YouTube offers a more streamlined approach for videos uploaded to their service. It has machine listening built in that works quite well for one person talking in English. It also has a friendly GUI where you can go through and check the text and align it with the audio.

YouTube has a nice window for adding/editing subtitles.

I typically use YouTube for all my public videos in English and UiO’s service for material in Norwegian and with multiple people.

Closed Caption formats

Various services and platforms support at least 25 different subtitle formats. I have found that SRT (SubRip) and VTT (Web Video Text Tracks) are the two most common formats. Both are supported by YouTube, while Twitter prefers SRT (although I still haven’t been able to upload one such file successfully). The video player on UiO prefers VTT, so I often have to convert between these two formats.

Fortunately, FFmpeg comes to the rescue (again). Converting from one subtitle format to another is as simple as writing this one-liner:

ffmpeg -i caption.vtt

This will convert an SRT file to VTT in a split second. As the screenshot below shows, there is not much difference between the two formats.

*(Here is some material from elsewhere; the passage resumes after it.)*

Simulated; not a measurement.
{"material": "amorphous Al₆₃Hf₂₂Ti₁₀La₅ oxide", "family": "amorphous high-κ oxides", "design": {"base": "Al", "second": "La", "second_percent": 5, "third": "Ti", "third_percent": 10, "fourth": "Hf", "fourth_percent": 22, "nitrogen": 0}, "nominal_atomic_percent": {"Al": 23.68, "Hf": 8.27, "La": 1.88, "O": 62.41, "Ti": 3.76}, "method": "One cell of this glass, which learned potentials quenched from the melt and DFT then relaxed. One cell's values scatter about the glass's. Springs kept the hot anions from pairing. So fast a quench leaves more disorder than a real glass has, and the composition may really crystallise or unmix. VASP then calculated the cells in r²SCAN+rVV10 at one k-point, without spin. A cell counts as relaxed if no force is over 0.15 eV/Å. A learned potential proposes how the ions follow a strain or a field, and directions in which it slides are pinned. That can leave one cell's modulus a fifth too high. The moduli are Voigt's averages, an upper bound. Neighbours are counted within 1.32 times the cation's usual distance to its three nearest anions, and their means are over the cations. The mean bond length averages each kind of bond's median. The formation energy is from the elements' crystals and molecules, whose runs had their own cutoff and k-meshes, with no correction. The electrons' responses are plain r²SCAN's. The spectrum is of independent electrons on a finer mesh, with the empty bands raised by HSE06's shift. Tauc's line is fitted where α is 30,000 to 200,000 per cm, and no gap is given where it ends well below the cells' lowest transitions. The index is at 633 nm, from ε∞ in a finite field, with that spectrum's dispersion.", "check_against_measurements": {"summary": "Against measurements on dense films and bulk glasses of oxides and oxynitrides, this method's mean error, and its root-mean-square error in a change, were: density 1% low and 5% (45 cases); Young's modulus 18% low and 21% (29 cases); index 1% high and 3% (34 cases); dielectric constant κ 3% low and 37% (76 cases); Tauc gap 13% low and 23% (31 cases, and 1 with no value). Over amorphous materials of all sorts, they were 1% high and 2% for 50 bond lengths, and 1% high and 13% for 53 coordination numbers. No formation energy or thermal conductivity was compared.", "properties": {"density": {"bar": "met", "least_change_taken_as_resolved": "12%"}, "Young's modulus": {"bar": "missed, with an error in a change of 21% (23% among films), against a bar of 11% and 64% for predicting no change", "least_change_taken_as_resolved": "26%"}, "refractive index": {"bar": "missed, with an error in a change of 4.1% among films, against a bar of 3.5% and 19% for predicting no change", "least_change_taken_as_resolved": "7%"}, "dielectric constant κ": {"bar": "missed, with an error in a change of 37% (45% among films), against a bar of 15% and 90% for predicting no change", "least_change_taken_as_resolved": "57%"}, "Tauc gap": {"bar": "missed, with an error in a change of 23%, against a bar of 9% and 39% for predicting no change", "least_change_taken_as_resolved": "26%"}, "mean bond length": {"bar": "missed, with an error in a change of 2.7% among films, against a bar of 2% and 22% for predicting no change", "least_change_taken_as_resolved": "4%"}, "mean coordination number": {"bar": "missed, with an error in a change of 13% (15% among films), against a bar of 10% and 69% for predicting no change", "least_change_taken_as_resolved": "17%"}}}, "atoms_in_the_cell": {"Al": 24, "Hf": 8, "La": 2, "O": 63, "Ti": 4}, "density_g_per_cm3": 5.126, "youngs_modulus_gpa": 150.818, "mean_coordination": 5.289, "mean_bond_length_angstrom": 1.961, "formation_energy_ev_per_atom": -3.38, "static_dielectric_constant": 15.252, "refractive_index": 1.891, "bulk_modulus_gpa": 119.373, "shear_modulus_gpa": 58.482, "electronic_dielectric_constant": 3.482, "hse06_gap_between_levels_at_gamma_ev": 4.704, "failures": [], "structure_from_the_learned_potential": {"cubic_cell_side_angstrom": 10.5, "positions_angstrom": {"Al": [[3.93, 7.705, 5.633], [9.218, 3.126, 2.9], [1.315, 8.596, 2.466], [6.326, 2.379, 2.038], [1.196, 7.164, 5.078], [5.482, 7.193, 8.052], [9.187, 5.383, 4.852], [7.768, 2.309, 5.025], [2.893, 6.156, 7.904], [9.43, 1.675, 0.113], [10.149, 6.255, 2.279], [8.034, 3.775, 10.034], [7.795, 8.569, 2.0], [1.001, 1.179, 1.902], [0.776, 9.551, 6.933], [8.28, 0.265, 7.574], [1.947, 7.175, 0.393], [2.468, 10.309, 4.468], [2.981, 3.245, 2.721], [5.775, 9.953, 6.977], [4.927, 2.173, 4.84], [3.549, 1.836, 0.324], [0.468, 1.847, 5.094], [6.279, 2.657, 7.592]], "Hf": [[3.2, 2.347, 7.729], [9.368, 3.61, 7.349], [3.463, 9.476, 8.893], [4.764, 4.51, 10.324], [10.13, 9.51, 9.88], [2.077, 4.309, 5.503], [8.883, 7.562, 7.359], [7.87, 6.613, 10.387]], "La": [[1.005, 4.31, 10.069], [6.492, 0.026, 10.396]], "O": [[2.442, 4.4, 7.629], [2.657, 1.715, 1.818], [9.134, 5.075, 0.023], [3.118, 3.986, 0.938], [8.707, 7.105, 1.759], [1.486, 9.601, 8.564], [7.17, 6.86, 8.468], [8.666, 1.663, 6.58], [7.523, 3.585, 8.344], [9.728, 2.907, 9.337], [4.848, 5.855, 1.554], [9.314, 7.722, 9.414], [6.456, 0.944, 4.78], [4.496, 9.369, 2.438], [4.624, 7.067, 3.954], [8.643, 9.728, 1.019], [3.551, 2.87, 5.785], [6.513, 0.891, 7.857], [2.468, 8.581, 4.869], [0.388, 0.632, 0.339], [1.339, 10.284, 3.019], [3.542, 7.854, 7.502], [5.488, 8.978, 8.511], [8.339, 6.855, 5.419], [2.387, 2.256, 9.523], [0.313, 7.95, 6.378], [4.109, 0.268, 10.267], [2.685, 6.288, 5.913], [1.831, 6.405, 9.299], [4.831, 3.103, 8.534], [8.566, 3.928, 5.522], [8.661, 0.504, 9.382], [5.216, 2.558, 0.59], [0.944, 5.891, 1.207], [9.714, 9.676, 7.7], [7.003, 8.691, 3.574], [0.688, 2.943, 6.465], [4.858, 3.087, 3.203], [9.553, 5.559, 7.546], [5.517, 6.776, 6.309], [3.588, 8.046, 10.414], [0.846, 8.555, 0.747], [2.681, 7.536, 2.101], [3.09, 4.776, 3.711], [5.166, 9.113, 5.477], [7.814, 2.368, 0.63], [10.293, 2.536, 1.627], [6.685, 4.88, 0.051], [1.597, 2.71, 3.955], [6.162, 2.986, 5.893], [3.973, 0.679, 4.308], [7.496, 2.946, 3.224], [6.605, 5.618, 3.922], [6.286, 0.613, 2.212], [7.489, 9.241, 6.872], [4.507, 5.874, 8.822], [0.355, 7.488, 3.455], [6.458, 8.066, 0.839], [3.918, 0.418, 7.413], [1.225, 0.319, 5.716], [9.512, 1.876, 4.154], [9.47, 4.875, 3.141], [0.442, 5.506, 5.137]], "Ti": [[5.657, 10.147, 3.724], [4.866, 5.375, 3.304], [6.555, 7.201, 4.818], [4.441, 7.853, 1.578]]}}, "structure_relaxed_by_dft": {"cubic_cell_side_angstrom": 10.479, "positions_angstrom": {"Al": [[3.929, 7.689, 5.603], [9.193, 3.116, 2.898], [1.307, 8.573, 2.47], [6.314, 2.38, 2.024], [1.194, 7.138, 5.064], [5.472, 7.174, 8.021], [9.166, 5.372, 4.843], [7.756, 2.304, 5.018], [2.883, 6.149, 7.874], [9.4, 1.645, 0.131], [10.123, 6.23, 2.254], [8.024, 3.768, 10.016], [7.798, 8.584, 2.002], [1.001, 1.173, 1.894], [0.783, 9.525, 6.912], [8.262, 0.261, 7.552], [1.962, 7.157, 0.393], [2.476, 10.288, 4.45], [2.966, 3.258, 2.707], [5.746, 9.949, 6.964], [4.923, 2.188, 4.827], [3.529, 1.834, 0.315], [0.459, 1.837, 5.099], [6.235, 2.67, 7.581]], "Hf": [[3.126, 2.323, 7.695], [9.347, 3.592, 7.34], [3.462, 9.439, 8.891], [4.747, 4.482, 10.271], [10.138, 9.492, 9.838], [2.078, 4.301, 5.49], [8.867, 7.551, 7.356], [7.835, 6.606, 10.378]], "La": [[0.979, 4.331, 10.008], [6.477, 0.041, 10.372]], "O": [[2.427, 4.399, 7.619], [2.651, 1.721, 1.823], [9.111, 5.072, 0.053], [3.11, 3.984, 0.923], [8.693, 7.109, 1.758], [1.49, 9.589, 8.543], [7.155, 6.84, 8.449], [8.671, 1.657, 6.563], [7.502, 3.574, 8.327], [9.687, 2.894, 9.334], [4.854, 5.833, 1.545], [9.28, 7.716, 9.408], [6.448, 0.945, 4.787], [4.459, 9.35, 2.465], [4.63, 7.062, 3.921], [8.637, 9.76, 1.035], [3.561, 2.871, 5.778], [6.499, 0.904, 7.833], [2.466, 8.557, 4.84], [0.403, 0.625, 0.33], [1.34, 10.262, 3.013], [3.546, 7.838, 7.474], [5.478, 8.958, 8.498], [8.327, 6.84, 5.416], [2.356, 2.251, 9.508], [0.326, 7.919, 6.375], [4.079, 0.255, 10.264], [2.693, 6.274, 5.89], [1.824, 6.427, 9.264], [4.777, 3.088, 8.506], [8.556, 3.919, 5.516], [8.648, 0.493, 9.35], [5.202, 2.54, 0.574], [0.956, 5.876, 1.201], [9.701, 9.651, 7.674], [6.992, 8.684, 3.571], [0.727, 2.899, 6.495], [4.85, 3.084, 3.181], [9.54, 5.542, 7.554], [5.516, 6.76, 6.274], [3.592, 8.015, 10.411], [0.851, 8.532, 0.747], [2.677, 7.51, 2.114], [3.099, 4.776, 3.709], [5.15, 9.096, 5.467], [7.782, 2.36, 0.635], [10.26, 2.511, 1.631], [6.66, 4.867, 0.037], [1.583, 2.728, 3.962], [6.157, 2.998, 5.878], [3.97, 0.696, 4.304], [7.473, 2.936, 3.223], [6.618, 5.608, 3.896], [6.257, 0.613, 2.214], [7.468, 9.223, 6.864], [4.497, 5.855, 8.779], [0.352, 7.452, 3.447], [6.458, 8.069, 0.845], [3.913, 0.406, 7.396], [1.237, 0.314, 5.703], [9.488, 1.865, 4.15], [9.445, 4.864, 3.135], [0.436, 5.481, 5.141]], "Ti": [[5.638, 10.137, 3.723], [4.875, 5.353, 3.288], [6.559, 7.189, 4.797], [4.432, 7.822, 1.62]]}}, "run_times": ["melt and quench on the learned potential PET-MAD-S 1.6 (with VASP's single points, to correct its pressure), 6 runs (99 to 101 atoms): 6,886 to 7,109 s each on 4 vCPUs (AMD EPYC).", "r²SCAN+rVV10 relaxation in VASP, 6 runs (99 to 101 atoms): 360 to 901 s each on 16 vCPUs (AMD EPYC, Intel Xeon).", "r²SCAN response to a field in VASP, 4 runs (101 atoms): 1,446 to 1,867 s each on 16 vCPUs (AMD EPYC).", "r²SCAN+rVV10 force constants in VASP, 4 runs (101 atoms): 519 to 1,126 s each on 16 vCPUs (AMD EPYC, Intel Xeon).", "r²SCAN+rVV10 elastic constants in VASP, 6 runs (99 to 101 atoms): 1,032 to 1,723 s each on 16 vCPUs (AMD EPYC, Intel Xeon).", "HSE06 levels in VASP, 4 runs (101 atoms): 172 to 239 s each on 16 vCPUs (AMD EPYC, Intel Xeon).", "r²SCAN optical spectrum in VASP, 4 runs (101 atoms): 539 to 1,258 s each on 16 vCPUs (AMD EPYC, Intel Xeon)."]}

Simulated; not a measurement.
{"material": "amorphous SiO₂/largely crystalline HfO₂ with an oxide layer of 75% Zr and 25% Nd", "family": "dipole layers between amorphous silica and largely crystalline hafnia", "design": {"dopant": "Zr", "codopant": "Nd", "share": 25}, "added_cations_1e14_per_cm2": {"Nd": 1.81, "Zr": 5.44}, "method": "Learned potentials made this structure. NEP89 quenched the two films, and PET-MAD relaxed them, and then, with every mass set to 25 u, melted the middle of the stack at 5000 K, held it at 3200 K for 4.5 ps, cooled it to 1400 K in 9 ps and then to 100 K, and relaxed it. r²SCAN in our DFT code at 500 eV (PAW, Γ point, dipole correction) then relaxed it for up to 12 steps, towards 0.12 eV/Å. Atoms tagged 0 stayed where the potentials put them, and those tagged 2 moved as one body. The undoped stacks' and crystalline oxides' values were calculated beforehand in our DFT code, with the same PAW files. A threshold shift is the vacuum step of a blank, which is the same stack with a layer of HfO₂, less this stack's. The learned potential is poor for open 4f shells, so it melted La in place of Nd, and only the DFT relaxation tells the two apart. There Nd is trivalent, with its 4f electrons held in the core, so their levels are left out of the gap.", "check_against_measurements": "This method missed its check: for six elements, differences between mean shifts were 0.32 V off, where 0.25 was allowed and predicting no change gives 0.44. That supports a large change's direction, and not its size. The other quantities are unchecked. No measured shift was compared for Nd. No measured shift was compared for Zr.", "limits": "There is no silicon channel, gate metal or fixed charge, and the layer was put at the interface by hand. The potentials have no explicit long-range electrostatics. PET-MAD's energies favour large dipoles more than r²SCAN's do, so it probably exaggerates differences between layers. The slab's free faces can set its gap. The melt's height is fixed by an assumed volume for each oxide, which the added thickness mostly repeats.", "note": "This is one small glass. Its step scatters from glass to glass by 0.6 to 1.2 V, depending on the layer, so only the mean of many is a prediction. A state's shares are as our DFT code divides it among the atoms, and another division would give other shares.", "caution": "Some of these results are doubtful; see the notes after them.", "zero_of_the_shifts": "The blank only adds HfO₂ to HfO₂, which should shift nothing, yet its vacuum step lies 0.26 ± 0.05 V from that of the stack with no layer, for an unknown cause. So the zero of these shifts is unsure by about that much, and those from the blank were mostly more negative than the measured ones. This layer's mean shift is negative from the blank and positive from the stack with no layer, so the calculation doesn't show which way it moves a threshold.", "threshold_shift_of_all_cells_V": {"mean": -0.208, "standard_error": 0.073, "cells": 128, "mean_from_the_stack_with_no_layer": 0.056}, "r2SCAN": {"vacuum_step_hafnia_less_silica_eV": -2.154, "slab_gap_eV": 3.452, "highest_filled_state_shares": {"O": 0.96, "Si": 0.02, "Hf": 0.0, "Zr": 0.02, "Nd": 0.0}, "lowest_empty_state_shares": {"O": 0.39, "Si": 0.0, "Hf": 0.6, "Zr": 0.0, "Nd": 0.0}, "threshold_shift_V": 1.386, "largest_force_left_eV_per_angstrom": 0.096, "dopants": {"Nd": {"effective_coordination_number": 5.61, "oxygen_bond_angstrom": 2.44, "share_of_its_oxygens_on_Si": 0.5, "share_of_its_oxygens_on_Hf": 0.36}, "Zr": {"effective_coordination_number": 4.77, "oxygen_bond_angstrom": 2.042, "share_of_its_oxygens_on_Si": 0.39, "share_of_its_oxygens_on_Hf": 0.54}}, "Si_O_Si_bridges": 41, "oxygens_on_one_Si": 14, "O_O_bonds": 0}, "structure_from_the_learned_potentials": {"cell_angstrom": [10.5, 10.5, 29.0], "elements": "O Si Si O O Si Si O O Si O O O O O O Si Si O O O O O Si O O O O O Si O O Si Si Si O O O O O Si O Si O O Si O Si O O O O O O Si Si Si O Si O Si O O O O O Si Si Si O O O O O Hf O O O O O Hf O Hf O Hf O O O O Hf O O O O O Hf O Hf Hf O Hf O O Hf Hf O O O O Hf O O Hf O O Hf Hf O Hf Hf O Hf Hf O O O Hf O O O O Hf O Hf O O Hf Hf O O O O O O O O Zr O Zr O O Nd O Zr O O Nd Zr O O O Zr O Zr O O O", "tags": "10001001011011011111001100001111101001110010110010011001110010110010011122221221212122121122222112222121121211221221121211111121211221122211111111111111111111111111111", "positions_angstrom": [[2.372, 1.428, 10.179], [0.858, 0.258, 6.448], [0.683, 7.931, 6.1], [0.767, 7.976, 7.731], [0.706, 3.153, 10.499], [5.648, 7.048, 6.355], [1.409, 3.101, 6.513], [5.474, 5.195, 12.076], [6.904, 7.275, 5.303], [4.722, 1.105, 12.746], [5.795, 8.263, 16.652], [8.52, 2.298, 7.976], [4.563, 2.71, 12.454], [7.469, 10.238, 11.802], [2.857, 6.079, 7.82], [2.227, 7.895, 14.842], [5.636, 3.855, 12.915], [7.373, 0.006, 13.43], [9.919, 7.218, 10.727], [1.721, 8.505, 10.054], [10.346, 3.455, 6.255], [1.143, 9.414, 5.566], [0.528, 0.682, 12.637], [1.692, 6.695, 13.883], [4.306, 6.373, 5.699], [8.108, 4.556, 6.754], [7.948, 8.412, 7.387], [8.141, 2.042, 5.503], [8.572, 0.768, 14.181], [7.678, 2.589, 9.354], [8.781, 5.075, 11.556], [1.748, 5.966, 10.171], [5.506, 6.628, 11.266], [8.178, 8.204, 5.767], [6.375, 0.055, 10.606], [1.36, 10.481, 7.971], [1.685, 6.778, 5.572], [4.95, 0.259, 11.383], [6.363, 9.439, 9.415], [0.468, 6.476, 18.369], [8.206, 0.493, 6.056], [6.148, 6.028, 7.503], [8.654, 3.572, 12.091], [6.993, 0.261, 7.151], [3.648, 4.799, 16.816], [1.059, 7.244, 10.867], [1.627, 2.932, 8.1], [8.802, 3.104, 6.579], [10.262, 10.011, 9.702], [5.395, 8.51, 7.084], [6.852, 3.969, 9.005], [8.66, 2.621, 10.71], [4.449, 6.427, 10.017], [9.749, 0.4, 6.57], [2.838, 5.842, 6.226], [2.083, 2.954, 9.657], [8.577, 6.312, 10.53], [7.072, 6.889, 10.81], [6.639, 9.308, 7.82], [1.596, 1.596, 5.88], [3.16, 0.612, 15.324], [2.412, 4.269, 5.94], [5.128, 7.713, 12.374], [6.656, 1.432, 9.787], [9.667, 7.594, 5.577], [8.064, 9.692, 5.062], [3.139, 5.659, 9.396], [0.899, 9.18, 8.822], [7.376, 5.182, 8.072], [8.517, 5.927, 8.947], [3.776, 1.919, 16.12], [3.296, 4.053, 9.665], [4.561, 6.543, 22.127], [4.231, 8.293, 23.938], [3.082, 10.043, 23.512], [7.04, 4.793, 23.892], [0.243, 6.192, 14.382], [9.484, 8.296, 23.935], [7.083, 10.047, 21.932], [5.978, 3.124, 18.088], [0.419, 1.294, 22.406], [0.604, 8.313, 20.223], [5.676, 4.793, 22.414], [8.357, 4.841, 19.899], [3.086, 3.043, 23.51], [1.788, 4.799, 23.888], [1.547, 0.277, 15.416], [7.088, 6.537, 21.93], [9.624, 3.14, 13.29], [7.332, 10.083, 19.853], [4.559, 3.043, 22.119], [4.557, 10.046, 22.128], [9.81, 6.547, 22.122], [1.786, 1.294, 23.878], [9.483, 4.799, 23.938], [1.991, 9.911, 19.845], [3.228, 8.218, 20.182], [8.339, 6.544, 23.515], [5.674, 1.296, 22.417], [9.481, 1.289, 23.934], [8.337, 3.044, 23.52], [8.535, 2.936, 18.17], [1.833, 3.047, 21.926], [1.913, 3.182, 19.837], [4.614, 4.605, 18.541], [7.089, 3.044, 21.934], [7.533, 6.292, 14.845], [9.809, 3.048, 22.13], [1.015, 1.276, 20.183], [9.929, 1.345, 18.253], [9.803, 10.044, 22.117], [7.042, 8.293, 23.884], [1.719, 8.907, 16.418], [1.833, 10.041, 21.925], [1.838, 6.543, 21.926], [7.256, 2.974, 19.787], [7.134, 6.56, 19.745], [4.228, 1.298, 23.938], [4.612, 8.466, 18.506], [3.085, 6.542, 23.513], [3.082, 5.019, 19.754], [4.826, 1.336, 17.899], [1.953, 6.678, 19.767], [3.605, 10.453, 18.871], [8.606, 1.19, 19.9], [9.711, 1.591, 16.288], [0.424, 4.798, 22.411], [6.416, 1.104, 16.421], [1.79, 8.296, 23.882], [3.677, 9.89, 16.265], [10.206, 8.218, 16.416], [8.337, 10.043, 23.514], [7.039, 1.298, 23.893], [9.784, 8.222, 18.514], [5.905, 8.356, 20.226], [4.23, 4.789, 23.933], [0.423, 8.297, 22.407], [5.671, 8.295, 22.414], [5.438, 6.496, 18.539], [0.605, 3.067, 18.323], [5.914, 4.669, 20.273], [0.708, 9.97, 18.197], [8.392, 8.277, 20.005], [3.594, 2.68, 18.886], [1.523, 7.299, 12.396], [8.431, 6.678, 17.997], [0.152, 1.632, 14.325], [7.039, 9.212, 14.395], [9.26, 6.443, 15.666], [8.541, 9.903, 17.958], [3.55, 0.604, 13.741], [7.778, 2.898, 15.696], [2.886, 5.587, 14.022], [0.462, 1.114, 10.764], [6.087, 1.006, 13.612], [7.184, 3.378, 12.823], [5.434, 7.13, 14.525], [9.768, 4.749, 18.467], [5.983, 10.083, 18.311], [9.394, 4.632, 16.435], [0.632, 4.794, 20.288], [7.082, 9.75, 16.439], [2.712, 7.831, 17.832], [3.286, 3.924, 15.111], [5.998, 1.333, 20.205], [5.323, 4.101, 14.5], [1.675, 2.89, 14.673]]}, "structure_after_r2SCAN": {"cell_angstrom": [10.5, 10.5, 29.0], "elements": "O Si Si O O Si Si O O Si O O O O O O Si Si O O O O O Si O O O O O Si O O Si Si Si O O O O O Si O Si O O Si O Si O O O O O O Si Si Si O Si O Si O O O O O Si Si Si O O O O O Hf O O O O O Hf O Hf O Hf O O O O Hf O O O O O Hf O Hf Hf O Hf O O Hf Hf O O O O Hf O O Hf O O Hf Hf O Hf Hf O Hf Hf O O O Hf O O O O Hf O Hf O O Hf Hf O O O O O O O O Zr O Zr O O Nd O Zr O O Nd Zr O O O Zr O Zr O O O", "tags": "10001001011011011111001100001111101001110010110010011001110010110010011122221221212122121122222112222121121211221221121211111121211221122211111111111111111111111111111", "positions_angstrom": [[2.246, 1.47, 10.232], [0.858, 0.258, 6.448], [0.683, 7.931, 6.1], [0.767, 7.976, 7.731], [0.607, 3.24, 10.437], [5.648, 7.048, 6.355], [1.409, 3.101, 6.513], [5.378, 5.285, 12.03], [6.904, 7.275, 5.303], [4.483, 1.151, 12.565], [5.387, 8.08, 16.313], [8.52, 2.298, 7.976], [4.311, 2.794, 12.43], [7.289, 10.287, 11.682], [2.857, 6.079, 7.82], [2.18, 7.843, 14.737], [5.503, 3.885, 12.778], [7.137, 0.046, 13.284], [9.872, 7.23, 10.706], [1.716, 8.522, 10.045], [10.346, 3.455, 6.255], [1.143, 9.414, 5.566], [0.236, 0.718, 12.498], [1.669, 6.657, 13.75], [4.306, 6.373, 5.699], [8.108, 4.556, 6.754], [7.948, 8.412, 7.387], [8.141, 2.042, 5.503], [8.294, 0.886, 13.996], [7.64, 2.576, 9.311], [8.675, 5.067, 11.474], [1.709, 5.98, 10.15], [5.461, 6.695, 11.149], [8.178, 8.204, 5.767], [6.219, 0.107, 10.494], [1.36, 10.481, 7.971], [1.685, 6.778, 5.572], [4.766, 0.366, 11.186], [6.274, 9.437, 9.382], [0.126, 6.296, 17.985], [8.206, 0.493, 6.056], [6.148, 6.028, 7.503], [8.509, 3.566, 11.989], [6.993, 0.261, 7.151], [3.311, 4.763, 16.509], [1.01, 7.265, 10.813], [1.627, 2.932, 8.1], [8.802, 3.104, 6.579], [10.207, 9.982, 9.644], [5.395, 8.51, 7.084], [6.852, 3.969, 9.005], [8.637, 2.558, 10.654], [4.42, 6.452, 9.921], [9.749, 0.4, 6.57], [2.838, 5.842, 6.226], [2.012, 2.993, 9.671], [8.537, 6.332, 10.475], [7.027, 6.91, 10.71], [6.639, 9.308, 7.82], [1.596, 1.596, 5.88], [2.948, 0.612, 15.075], [2.412, 4.269, 5.94], [5.052, 7.797, 12.216], [6.56, 1.465, 9.684], [9.667, 7.594, 5.577], [8.064, 9.692, 5.062], [3.099, 5.661, 9.381], [0.899, 9.18, 8.822], [7.376, 5.182, 8.072], [8.533, 5.933, 8.905], [3.597, 1.944, 15.779], [3.254, 4.065, 9.703], [4.182, 6.371, 21.778], [3.852, 8.12, 23.588], [2.704, 9.871, 23.162], [6.661, 4.621, 23.542], [0.271, 6.035, 14.251], [9.106, 8.124, 23.586], [6.704, 9.874, 21.583], [5.651, 2.989, 17.742], [0.04, 1.121, 22.056], [0.235, 8.123, 19.88], [5.297, 4.62, 22.064], [7.989, 4.694, 19.55], [2.707, 2.87, 23.16], [1.409, 4.626, 23.538], [1.344, 0.264, 15.172], [6.71, 6.365, 21.581], [9.373, 3.224, 13.286], [6.998, 9.912, 19.534], [4.18, 2.871, 21.769], [4.178, 9.874, 21.778], [9.431, 6.374, 21.773], [1.408, 1.121, 23.528], [9.105, 4.626, 23.589], [1.673, 9.7, 19.511], [2.884, 8.0, 19.917], [7.96, 6.371, 23.166], [5.295, 1.123, 22.067], [9.103, 1.117, 23.584], [7.958, 2.872, 23.171], [8.213, 2.762, 17.874], [1.454, 2.875, 21.576], [1.575, 3.023, 19.495], [4.268, 4.43, 18.212], [6.71, 2.872, 21.584], [7.45, 6.364, 14.444], [9.43, 2.875, 21.78], [0.64, 1.108, 19.833], [9.628, 1.181, 18.028], [9.424, 9.871, 21.768], [6.664, 8.121, 23.534], [1.371, 8.908, 16.139], [1.454, 9.868, 21.575], [1.459, 6.37, 21.576], [6.892, 2.82, 19.441], [6.789, 6.405, 19.404], [3.849, 1.126, 23.588], [4.269, 8.291, 18.202], [2.707, 6.37, 23.164], [2.718, 4.85, 19.409], [4.504, 1.133, 17.608], [1.589, 6.502, 19.431], [3.315, 10.312, 18.7], [8.242, 1.034, 19.626], [9.497, 1.459, 16.073], [0.045, 4.625, 22.061], [6.165, 0.92, 16.219], [1.411, 8.123, 23.533], [3.483, 10.011, 16.151], [9.963, 8.121, 16.094], [7.958, 9.87, 23.164], [6.661, 1.125, 23.543], [9.438, 8.054, 18.192], [5.554, 8.182, 19.91], [3.851, 4.617, 23.583], [0.044, 8.125, 22.058], [5.293, 8.122, 22.064], [5.088, 6.336, 18.225], [0.28, 2.931, 17.999], [5.544, 4.499, 19.939], [0.367, 9.86, 17.891], [8.049, 8.11, 19.701], [3.245, 2.523, 18.529], [1.443, 7.377, 12.34], [8.084, 6.568, 17.661], [-0.082, 1.667, 14.184], [6.846, 9.211, 14.179], [9.12, 6.302, 15.33], [8.225, 9.744, 17.677], [3.291, 0.563, 13.485], [7.485, 2.702, 15.469], [2.918, 5.605, 13.75], [0.287, 1.173, 10.638], [5.82, 1.011, 13.47], [6.972, 3.29, 12.51], [5.251, 6.926, 14.257], [9.422, 4.572, 18.135], [5.645, 9.852, 18.021], [9.016, 4.488, 16.124], [0.266, 4.635, 19.948], [6.736, 9.542, 16.187], [2.282, 7.876, 17.618], [3.124, 3.862, 14.81], [5.627, 1.176, 19.822], [5.297, 4.139, 14.382], [1.474, 2.911, 14.43]]}, "notes_on_the_results": {"known_limit": "Where our DFT code holds a lanthanide's 4f shell in the core, it uses pslibrary's PAW files with an added f projector. That projector was set by agreement with VASP, so a repeat in VASP isn't wholly independent. "}, "run_times": ["melt and quench of 2 cells with the learned potential PET-MAD, 64 runs (167 atoms): 2,151 to 5,577 s each on 4 vCPUs (AMD EPYC, Intel Xeon).", "r²SCAN relaxation in our DFT code, 128 runs (167 atoms): 138 to 775 s each on 16 vCPUs (AMD EPYC, Intel Xeon).", "HSE06 single point in our DFT code, 4 runs (167 atoms): 468 to 963 s each on 16 vCPUs (AMD EPYC, Intel Xeon)."]}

A few lines of the same subtitle file in VTT format (left) and SRT (right).

Playing back videos with subtitles

Web players will play subtitles associated with them, but what about on a local machine. If the subtitle file is named the same as the video file, most video players will use the subtitles when playing the file. Here is how it looks in VLC on Ubuntu:

VLC will show the subtitles automatically if it finds an SRT file with the same name as a video file.

It is also possible to go into the settings to turn the subtitles on and off. I guess it is also possible to have multiple files available to add additional language support, and that would be interesting to explore another time.

The benefit of having subtitles as a separate text file is that they can be turned on and off.

Embedding subtitles in video files

We are exploring using PubPub for the NIME conference, a modern publication platform developed by The MIT Press. There are many good things to say about PubPub, but some features are still missing. Adding a subtitle file to uploaded videos is one missing feature. I, therefore, started exploring whether it is possible to embed the subtitles inside the video file.

A video file is built as a “container” that holds different content, of which video and audio are two (or more) “tracks” within the file. The nice thing about working with FFmpeg is that one quickly understands how such containers are constructed. And, just as I expected, it is possible to embed an SRT file (and probably others too) inside of a video container.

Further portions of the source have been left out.